▶ Your goal:
Please transcribe the data that follows, keeping every line exact.

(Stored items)
Segment Open

Computed values

ordered Zr0.25Ti0.75Se2 in P-4m2, No. 115 | HSE06 | calculated band gap 0.00 eV
Al2O3 in Pna21 | r2SCAN+SOC | mean electron mass 0.39 electron masses
Ni4MgGe in P-6m2, No. 187, at a pressure of 10 GPa | PBEsol | density of states within about 0.2 eV of the Fermi level 0.590 states/eV per atom
Al5GaP6 in P31m, on the lattice of Al5GaAs6 | PBE | mean distance to the nearest neighbour 2.476 Å | mean distance from the P site to its 4 nearest neighbours 2.482 Å
Co2NiFe in I4/mmm, No. 139 | AM05 | net moment 1.57 μB per atom
HfMnGe in P-62m, No. 189, +1.5% strain along [0001], no Poisson relaxation | r2SCAN | net moment 0.90 μB per atom
Ru2Ir in C2/c, No. 15 | PET-OMat-S (machine-learned potential) | volume 14.0 Å³ per atom
Hf2Ti3VN6 in Cm, No. 8 | PET-OMAD-S (machine-learned potential) | volume 10.0 Å³ per atom
Ti4HfCN4 in R3m, No. 160, biaxially strained by -1.5% in the (0001) plane | LDA | strain normal to the (0001) plane 1.113 %
PtPdSi2 in Pmn21, No. 31, biaxially strained by -1% in the (001) plane | LDA | volume 14.4 Å³ per atom
D019 MoIr3 | r2SCAN (remark: doubtful) | density of states within about 0.2 eV of the Fermi level 0.650 states/eV per atom
gadolinia in P-3m1, No. 164, in the unit cell of La2O3 | r2SCAN | calculated band gap 3.56 eV [experiment: unstrained Gd2O3 (bixbyite, Ia-3): band gap = 5.3 eV]
YScIn2N4 in R-3m | MACE-MPA-0 (machine-learned potential) | lowest optical phonon at the zone centre (negative if imaginary) 67.41 cm⁻¹
CoPtGeSi in Pm, No. 6 | BLYP (remark: doubtful: it includes the strain energy of another functional's geometry) | energy of formation -0.29 eV per atom
ordered AlAs0.5P0.5 in P-4m2, No. 115, +3% strain along [001], no Poisson relaxation | PBE | energy relative to the unstrained cell 6.825 meV/atom | uniaxial stress, positive in tension 3.293 GPa
lithium zinc nitride in P-43m, No. 215 | AM05 (remark: doubtful: it includes the strain energy of another functional's geometry) | energy relative to the F-43m order 63.47 meV/atom
Cd2SSe, sheet | HSE03 | calculated smallest direct gap 2.545 eV
barium sulfate in F-43m, No. 216 | MACE-MPA-0 (machine-learned potential) | volume 16.8 Å³ per atom [experiment: BaSO4 (Pnma): volume = 14.44 Å³/atom (293 K, diffraction)]
KAgO in I4/mmm, No. 139 | PBEsol | elastic constant C33 57.71 GPa | elastic constant C44 8.78 GPa | Poisson's ratio (Hill average) 0.311 | longitudinal speed of sound in a polycrystal 3.505 km/s | transverse speed of sound in a polycrystal 1.836 km/s | elastic Debye temperature 219.5 K
H2SeO4 in P212121, +1% uniaxial strain along [010], other dimensions held | r2SCAN+rVV10 (remark: doubtful) | hole mass (harmonic mean over directions) 4.414 m_e
Zr3CN in R3c, +1.2% biaxial strain in the (0001) plane | LDA | density of states within about 0.2 eV of the Fermi level 0.762 states/eV per atom | energy relative to the unstrained cell 5.128 meV/atom | mean in-plane stress, positive in tension 4.736 GPa
YSc2In2N5 in Imm2, No. 44, biaxially strained by +1.6% in the (001) plane | PBEsol | lowest optical phonon at the zone centre (negative if imaginary) 94.11 cm⁻¹
AgGaOSe in R3m, No. 160 | MACE-MPA-0 (machine-learned potential) | volume 15.8 Å³ per atom
Hf2TaTiO8 in P-4m2, No. 115 | PBE | volume 10.8 Å³ per atom
Mo2Si3C5 in P3m1, No. 156 | PBEsol | density of states within about 0.2 eV of the Fermi level 0.341 states/eV per atom
VNbCSi in R3m, No. 160 | PET-MAD-S 1.6 (machine-learned potential) | lowest optical phonon at the zone centre (negative if imaginary) 189.0 cm⁻¹
diphosphorus trioxide in Fd-3m, No. 227 | r2SCAN+D3(BJ) | lowest optical phonon at the zone centre (negative if imaginary) 95.66 cm⁻¹
Ga3SbSe3Te3 in Cm | PBEsol | energy of formation -0.28 eV per atom
YLuO3 in P-3m1, No. 164 | optB88-vdW | hole mass (harmonic mean over directions) 1.112 m_e
Ba2PbSnO6 in P4/mmm, No. 123 | PBE (remark: doubtful) | density of states within about 0.2 eV of the Fermi level 0.052 states/eV per atom
Zn6MoWN8 in Pm, No. 6 | r2SCAN | hole mass (harmonic mean over directions) 1.404 m_e
TiCo6Si6 in P6/mmm, No. 191 | SevenNet-l3i5 (machine-learned potential) | bulk modulus 212 GPa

Segment Closed

▶ Exercise result:
Computed values

ordered Zr0.25Ti0.75Se2 in P-4m2, No. 115 | HSE06 | calculated band gap 0.00 eV
Al2O3 in Pna21 | r2SCAN+SOC | mean electron mass 0.39 electron masses
Ni4MgGe in P-6m2, No. 187, at a pressure of 10 GPa | PBEsol | density of states within about 0.2 eV of the Fermi level 0.590 states/eV per atom
Al5GaP6 in P31m, on the lattice of Al5GaAs6 | PBE | mean distance to the nearest neighbour 2.476 Å | mean distance from the P site to its 4 nearest neighbours 2.482 Å
Co2NiFe in I4/mmm, No. 139 | AM05 | net moment 1.57 μB per atom
HfMnGe in P-62m, No. 189, +1.5% strain along [0001], no Poisson relaxation | r2SCAN | net moment 0.90 μB per atom
Ru2Ir in C2/c, No. 15 | PET-OMat-S (machine-learned potential) | volume 14.0 Å³ per atom
Hf2Ti3VN6 in Cm, No. 8 | PET-OMAD-S (machine-learned potential) | volume 10.0 Å³ per atom
Ti4HfCN4 in R3m, No. 160, biaxially strained by -1.5% in the (0001) plane | LDA | strain normal to the (0001) plane 1.113 %
PtPdSi2 in Pmn21, No. 31, biaxially strained by -1% in the (001) plane | LDA | volume 14.4 Å³ per atom
D019 MoIr3 | r2SCAN (remark: doubtful) | density of states within about 0.2 eV of the Fermi level 0.650 states/eV per atom
gadolinia in P-3m1, No. 164, in the unit cell of La2O3 | r2SCAN | calculated band gap 3.56 eV [experiment: unstrained Gd2O3 (bixbyite, Ia-3): band gap = 5.3 eV]
YScIn2N4 in R-3m | MACE-MPA-0 (machine-learned potential) | lowest optical phonon at the zone centre (negative if imaginary) 67.41 cm⁻¹
CoPtGeSi in Pm, No. 6 | BLYP (remark: doubtful: it includes the strain energy of another functional's geometry) | energy of formation -0.29 eV per atom
ordered AlAs0.5P0.5 in P-4m2, No. 115, +3% strain along [001], no Poisson relaxation | PBE | energy relative to the unstrained cell 6.825 meV/atom | uniaxial stress, positive in tension 3.293 GPa
lithium zinc nitride in P-43m, No. 215 | AM05 (remark: doubtful: it includes the strain energy of another functional's geometry) | energy relative to the F-43m order 63.47 meV/atom
Cd2SSe, sheet | HSE03 | calculated smallest direct gap 2.545 eV
barium sulfate in F-43m, No. 216 | MACE-MPA-0 (machine-learned potential) | volume 16.8 Å³ per atom [experiment: BaSO4 (Pnma): volume = 14.44 Å³/atom (293 K, diffraction)]
KAgO in I4/mmm, No. 139 | PBEsol | elastic constant C33 57.71 GPa | elastic constant C44 8.78 GPa | Poisson's ratio (Hill average) 0.311 | longitudinal speed of sound in a polycrystal 3.505 km/s | transverse speed of sound in a polycrystal 1.836 km/s | elastic Debye temperature 219.5 K
H2SeO4 in P212121, +1% uniaxial strain along [010], other dimensions held | r2SCAN+rVV10 (remark: doubtful) | hole mass (harmonic mean over directions) 4.414 m_e
Zr3CN in R3c, +1.2% biaxial strain in the (0001) plane | LDA | density of states within about 0.2 eV of the Fermi level 0.762 states/eV per atom | energy relative to the unstrained cell 5.128 meV/atom | mean in-plane stress, positive in tension 4.736 GPa
YSc2In2N5 in Imm2, No. 44, biaxially strained by +1.6% in the (001) plane | PBEsol | lowest optical phonon at the zone centre (negative if imaginary) 94.11 cm⁻¹
AgGaOSe in R3m, No. 160 | MACE-MPA-0 (machine-learned potential) | volume 15.8 Å³ per atom
Hf2TaTiO8 in P-4m2, No. 115 | PBE | volume 10.8 Å³ per atom
Mo2Si3C5 in P3m1, No. 156 | PBEsol | density of states within about 0.2 eV of the Fermi level 0.341 states/eV per atom
VNbCSi in R3m, No. 160 | PET-MAD-S 1.6 (machine-learned potential) | lowest optical phonon at the zone centre (negative if imaginary) 189.0 cm⁻¹
diphosphorus trioxide in Fd-3m, No. 227 | r2SCAN+D3(BJ) | lowest optical phonon at the zone centre (negative if imaginary) 95.66 cm⁻¹
Ga3SbSe3Te3 in Cm | PBEsol | energy of formation -0.28 eV per atom
YLuO3 in P-3m1, No. 164 | optB88-vdW | hole mass (harmonic mean over directions) 1.112 m_e
Ba2PbSnO6 in P4/mmm, No. 123 | PBE (remark: doubtful) | density of states within about 0.2 eV of the Fermi level 0.052 states/eV per atom
Zn6MoWN8 in Pm, No. 6 | r2SCAN | hole mass (harmonic mean over directions) 1.404 m_e
TiCo6Si6 in P6/mmm, No. 191 | SevenNet-l3i5 (machine-learned potential) | bulk modulus 212 GPa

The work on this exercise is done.